Version Control: analysing data changes with Debezium and Kafka streams

September 23, 2020 Claranet Limited

Mike Fowler
PRINCIPAL DATA ENGINEER
CLARANET

In this technical article Mike Fowler, Principal Data Engineer at Claranet, discusses streaming analytics and ways to manage new versions and replicas of your data.


Change Data Capture (CDC) is an excellent way to introduce streaming analytics into your existing database, and using Debezium enables you to send your change data through Apache Kafka®. Although most CDC systems give you two versions of a record, as it was before and as it is after the change, it can be difficult to work with if you’re maintaining a replica somewhere else. The Debezium MongoDB CDC Connector gives you just the record-by-record changes that allow you to do exactly what you desire, especially if the change delta itself is of analytical value. This blog post looks at how to combine Kafka Streams and tables to maintain a replica within Kafka and how to tailor the output record of a stream.

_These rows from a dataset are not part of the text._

# Approximate values from a learned model for materials that may not exist (not calculations)

ML-r2SCAN with HSE06 band edges predicts that Zn on Mg's site in MgZnTe2 (Pmc21) (in the growth that favours it most) (remark: further charges may be stable) has a formation energy (E_F = E_g/2) of 0.00 eV.
ML-r2SCAN meta-GGA predicts that In-doped Ru at 500 K has a Gibbs free energy of grain boundary segregation of -0.75 eV.
ML-r2SCAN meta-GGA predicts that the interchange of one Mg atom and one Sn atom in Mg2PtSn (P6_3/mmc, no. 194) (charge: 0) has a total energy change on exchanging the positions of two nearby atoms of 1.02 eV.
ML-r2SCAN meta-GGA predicts that SrCuScTe3 (Pnma) has a ΔE_f of -1.32 eV/atom.
ML-RPBE gives the Na2GdYO4(001) surface (I-4m2, no. 119) a DFT-RPBE OH adsorption energy of 1.19 eV.
ML-r2SCAN on a learned potential's paths gives Ba vacancy migration in Ba3Ta2O8 (R-3m, no. 166) (ion charge: 2, path: the easiest) a diffusion energy barrier of 1.11 eV.
ML-r2SCAN+rVV10 gives the ZrSiO4 (100) (zircon type)–K (110) interface (remark: this method failed a lab check) an interfacial cleavage energy of 0.58 J/m².
ML-DD-r2SCANH with spin-orbit coupling gives TeSO4 (Ima2, no. 46) a predicted electronic band gap of 5.15 eV.
ML-r2SCAN meta-GGA predicts that the a-SiO2/a-HfO2 interface with Ho–Eu oxide interlayer (cation ratio 75:25) (remark: a learned potential made the glass; this method failed a lab check; the HfO2 is largely crystalline) has a change in threshold voltage of -0.374 V.
ML-r2SCAN+rVV10 with HSE06 band edges gives Mg3NF3 (100) covered by IrGe4 (10-10) (remark: this method failed a lab check) a barrier height Φ_Bn of 2.33 eV.
ML-r2SCAN meta-GGA predicts that Cu2LiGaO4 (P-3m1) has an ε_s of 12.2.
ML-r2SCAN meta-GGA predicts that the a-SiO2/a-HfO2 interface with Al–Te oxide interlayer (cation ratio 50:50) (remark: a learned potential made the glass; this method failed a lab check; the HfO2 is largely crystalline) has a change in threshold voltage of -0.374 V.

ML estimates for materials that may not exist (not simulated directly)

With ML-r²SCAN, we obtain for Co$_{2}$AuNi$_{3}$ (space group P4/mmm, tetragonal) a ρλ figure of merit along the worst transport axis of 11 ×10⁻¹⁶ Ω m².
With ML-r²SCAN, we obtain for Ag$_{2}$Pd$_{5}$ (space group Ibam, orthorhombic) a bandwidth of hyperbolic dispersion of 0.00 eV.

Estimates from a network trained on simulations for real and hypothetical materials.

ML-r2SCAN+rVV10 run on Mg (0001)/1L SnO contact finished: unrelaxed interfacial cleavage energy = 0.30 J/m2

Learned estimates of DFT results for possibly hypothetical materials (not simulated directly).

ML-r2SCAN+rVV10 predicts that N20H42Se2 in P-1, triclinic has a hole effective mass of 12 m_e.
ML-r2SCAN+rVV10 predicts that a (0 0 1)-oriented Cs5NaIn2Bi2As2 surface in C2/m, monoclinic has a specific surface energy of 0.2 J/m2.
ML-DFT-r2SCAN gives the NiBi2/BeTe(001) interface an interfacial energy of 0.5 J/m2.
ML-DFT-r2SCAN gives CaAg4 in I4/m, tetragonal a shear modulus of 20 GPa.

## Ta$_2$Mn$_5$HgC$_3$ in Immm
ML-r2SCAN meta-GGA results
volume: 12.2 Å³ per atom

## TmCr$_4$Fe$_8$ in I4/mmm
ML-r2SCAN meta-GGA results
remark: 4f moments left out
largest atomic moment: 2.87 μB

## yttrium tantalate in P2/c
ML-r2SCAN meta-GGA results
longitudinal sound speed: 5.98 km/s

## Mg15FeSi8O32 in C2/m
ML-r2SCAN+U results
largest atomic moment: 3.40 μB

## C$_5$H$_6$MnN$_2$O$_6$ in P2$_1$/c
ML-r2SCAN+U results
hole density of states mass: 15.1 m_e

## LaAlSn2 in P4/mmm
ML-r2SCAN meta-GGA results
hydrostatic bulk modulus: 60 GPa

## LaPt$_2$Al$_2$ in I4/mmm
ML-r2SCAN meta-GGA results
interband ε2 (5 eV): 7.56

## Ce$_2$Ca$_6$O$_{13}$ in C2/m
ML-r2SCAN+U results
elastic constant (C66): 48.7 GPa

## NiCuPd$_2$ in P4/mmm
ML-r2SCAN meta-GGA results
bulk over shear modulus: 2.94

## ScSi$_2$Sn$_2$ in Immm
ML-r2SCAN+rVV10 results
permittivity at 633 nm (ε2): 31.5

## ScInFe$_2$O$_6$ in P2$_1$/c
ML-r2SCAN+U results
distance to the next conduction band of its spin: 0.01 eV

## ZrNbPtAl in Pmmm
ML-r2SCAN meta-GGA results
interband ε2 (2 eV): 18.7

## Sc3Ga3Ge in Imm2
ML-r2SCAN meta-GGA results
bulk over shear modulus: 1.55

## cubic InSb(110)/tetragonal CoPt(001)
ML-r2SCAN+rVV10 results
shortest distance across: 2.55 Å

## Cu3NiFe2O8 in R-3m
ML-r2SCAN meta-GGA results
magnon bandwidth: 276 meV

## Ca$_3$PdP$_4$ in Immm
ML-r2SCAN+rVV10 results
hydrostatic bulk modulus: 66 GPa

Q: What does ML-HSE06 give for Ca on Bi's site in CaBiAlO4 in Cmcm (remark: further charges may be stable)?
A: The acceptor level (0/1−) above Ev is 0.42 eV.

Imagine you have an application that collects prices for items that you have added to a wishlist. You set a target price that you’re willing to pay and add links to a couple of different stores that carry the item. You then store each item as a document in a MongoDB collection, such as this:

{
   "item": "Software Engineering at Google",
   "target_prize": 20,
   "store": "amazon.co.uk",
   "price": 31.99,
   "last_check": "2020-05-24T16:05:43Z",
   "url": "https://www.amazon.co.uk/dp/1492082791/"
}
The application can check if a new price surpasses the target price, but you now realise that you haven’t kept track of the changes over time. Fortunately, in the background, MongoDB keeps track of each and every change as part of its replication ability. You can even go as far as to consider it a continual stream of changes.
 

Change Data Capture with Debezium

Debezium is a collection of Kafka Connect connectors for different databases. As a Kafka Connect plugin, Debezium requires downloading the Debezium MongoDB CDC Connector and adding it to Connect’s plugin.path. Once the plugin is present, you can configure a connector for the MongoDB collection:

echo '{
  "name": "product-source",
  "config": {
"connector.class": "io.debezium.connector.mongodb.MongoDbConnector",
"mongodb.hosts": "MONGO_REPLICA_SET/MONGO_HOST:MONGO_PORT",
"mongodb.name": "mongocdc",
"mongodb.ssl.enabled": false,
"mongodb.user": "MONGO_USERNAME",
"mongodb.password": "MONGO_PASSWORD",
"collection.whitelist": "wishlist.product",
"key.converter": "org.apache.kafka.connect.json.JsonConverter",
"value.converter": "org.apache.kafka.connect.json.JsonConverter"
  }
}' | curl -X POST -d @- http://KAFKA_CONNECT_HOST:8083/connectors --header "Content-Type:application/json"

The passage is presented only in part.